The work generally credited with bringing système into ordinary French, however, is Marin Cureau de la Chambre's Le Système de l'ame of 1664, a treatise presenting itself as defiantly scholastic in a Cartesian age ("I have never strayed from the principles received in the School [des Principes receus dans l'Escole]," [11]). The author spends a substantial part of his preface in justifying his use of the word système, "as extraordinary as it may seem in this context" (9). He sets up an elaborate analogy with astronomers who construct "the System of the World," or "order and disposition of the bodies which compose the world," observing that they do not take into account the "nature of those bodies," but simply their "situation, figure, size, and movements" (7). Cureau explains that he is similarly interested in the situation, figure, grandeur, and mouvemens of the soul, whose faculties are disposed as are the planets: "For the Understanding and the Will can be considered as the Planets and wandering or vagabond Stars; the Faculties attached to their organs are the fixed Stars; and each has its influence that it spreads throughout the body" (9).
In discussing the rather late appearance of "system" as a metaphor for mental or philosophical schemes, Walter J. Ong notes its relatively late application in cosmography, despite the antiquity of the term. The concept of the astronomical "system" is concomitant with the acceptance of the purely geometrical Copernican universe "in which no direction was more favored than any other," unlike the older Aristotelian or Ptolemaic cosmologies, which favored an up-and-down orientation and whose conceptual "wholeness" was so absolute that the notion of divisible, analyzable parts was inconceivable. Cureau's use of the term to evoke a cosmos containing fixed and wandering stars that extend their "influence" afar suggests a curious survival—doubtless an effect of the author's allegiance to l'Escole—even as the modern visualist understanding has reoriented the scheme. His universe is clearly the modern one, composite and analyzable. In particular, its availability to abstraction, through the separation of "Situation, Figure, Grandeur, Movements" from "le fond de sa Nature," places us well within the Cartesian era, whatever the professed beliefs of the author might be. Even so, the Thomistic distinction between natural and divine truths takes on the color of Weberian disenchantment, and Cureau strays into the proximity of philosophical skepticism in spite of l'Escole.
… dans l'incertitude où l'on sera toujours des veritables Principes de la Nature, il estoit de tous les Systemes de la Philosophie, comme de ceux des Astronomes, qui song tous bons bourveu qu'ils rendent raison de tous les Phaenomenes, & qu'ils ne choquent point la Religion ni l'experience. Car ce sont là les deux grans Luminaires qui nous doivent éclairer en cettie vie; l'un pour le jour des veritez eternelle, et l'autre pour la nuit & l'obscurité de la Nature. ([12])
The vérité whose discursive rehearsal would weaken it thus falls out of language; Cureau is left with an abstract "order and situation" bereft of value or substance and a series of indifferently useful "systems" that will not yield any final answers.

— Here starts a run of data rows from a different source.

Simulation summary

| Crystal | Space group | Case | Theory | Remark | Result |
|---|---|---|---|---|---|
| ZnAl2O4 spinel | Fd-3m | - | PBEsol | - | calculated largest spacing between adjacent energy levels near the Fermi level 3.965 eV; calculated E$_{LUMO}$ − E$_{HOMO}$ 3.965 eV |
| rocksalt LiH | - | (110) facet, 7.0 Å thin film | HSE03 | - | calculated minimum direct band gap 3.691 eV |
| TiSiO$_4$ | No. 65 | N$_{O}$ (next to 1 Si and 2 Ti), 1/16 substitution | HSEsol | doubtful | calculated largest spacing between adjacent energy levels near the Fermi level 1.650 eV |
| SnSiGe | No. 8 | - | PBE | doubtful: the gap is so narrow that the bands may be crossed or inverted | calculated minimum direct band gap 0.018 eV |
| hcp Cs | - | (0001) facet, 13.2 Å thin film | PBE | - | avg. NN distance r$_{NN}$ 5.455 angstrom; film thickness (nucleus to nucleus) 8.827 angstrom; min. internuclear distance 5.455 angstrom |
| Cu$_2$Zn | No. 63 | (001) facet, 9.2 Å thin film | PET-MAD-S 1.6 (machine-learned potential) | - | specific surface energy 1.60 J/m^2 |
| RhCoAl$_2$ | No. 123 | (110) facet, 8.3 Å thin film | WC | - | DOS near E$_F$ (about ±0.2 eV) 0.519 states/eV per atom; DOS spin polarization near E$_F$ -18.52 %; largest atomic spin magnetic moment 0.401 μ_B |
| orthorhombic RuB$_2$ | - | (100) facet, 8.5 Å thin film | r2SCAN+D3(BJ)-ATM | - | E$_{vac}$ − E$_F$ 5.04 eV |
| ordered InSe$_{0.5}$S$_{0.5}$ | No. 8 | two-dimensional (2D) nanosheet, 3 ML | PBEsol+D3(BJ) | - | calculated band gap 1.57 eV |
| beta-tin Si | I41/amd | In substituting for Si, 2.08% In | PBEsol | doubtful | DOS near E$_F$ (about ±0.4 eV) 0.379 states/eV per atom |
| HfSnSi2O8 | Cm | - | r2SCAN | - | effective mass of electrons 0.50 m_e |
| WZrSi2 | - | (010) film, about 10 Å thick (on the ordered crystal's own axes), with Ta for the outermost Zr | revPBE | - | DOS near E$_F$ (about ±0.2 eV) 0.863 states/eV per atom |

In his 1675 Remarques nouelles sur la langue françoise, Dominique Bouhours credits Cureau with bringing système out of astronomy into ordinary language. Bouhours seems to distinguish two or perhaps three levels of usage for système: a technical term in mathematics and philosophy (evoking in passing its connection with the Copernican universe), and a figurative expression with both accepted and non-standard uses. If "Aristotle's sytem" and "a system of tragedy" [le system d'Aristote, un system de tragédie] are tolerated by people who are sensitive to language [des gens habiles en notre Langue], while "the system of the Court, the system of German affairs" [le system de la Cour, le system des affaires en Allemagne] is not, it would appear to be a question of the quasi-philosophical context of the former remaining more easily permeable by the term's associations; something that the context of the "world," conceived of as the Court or Germany, resists.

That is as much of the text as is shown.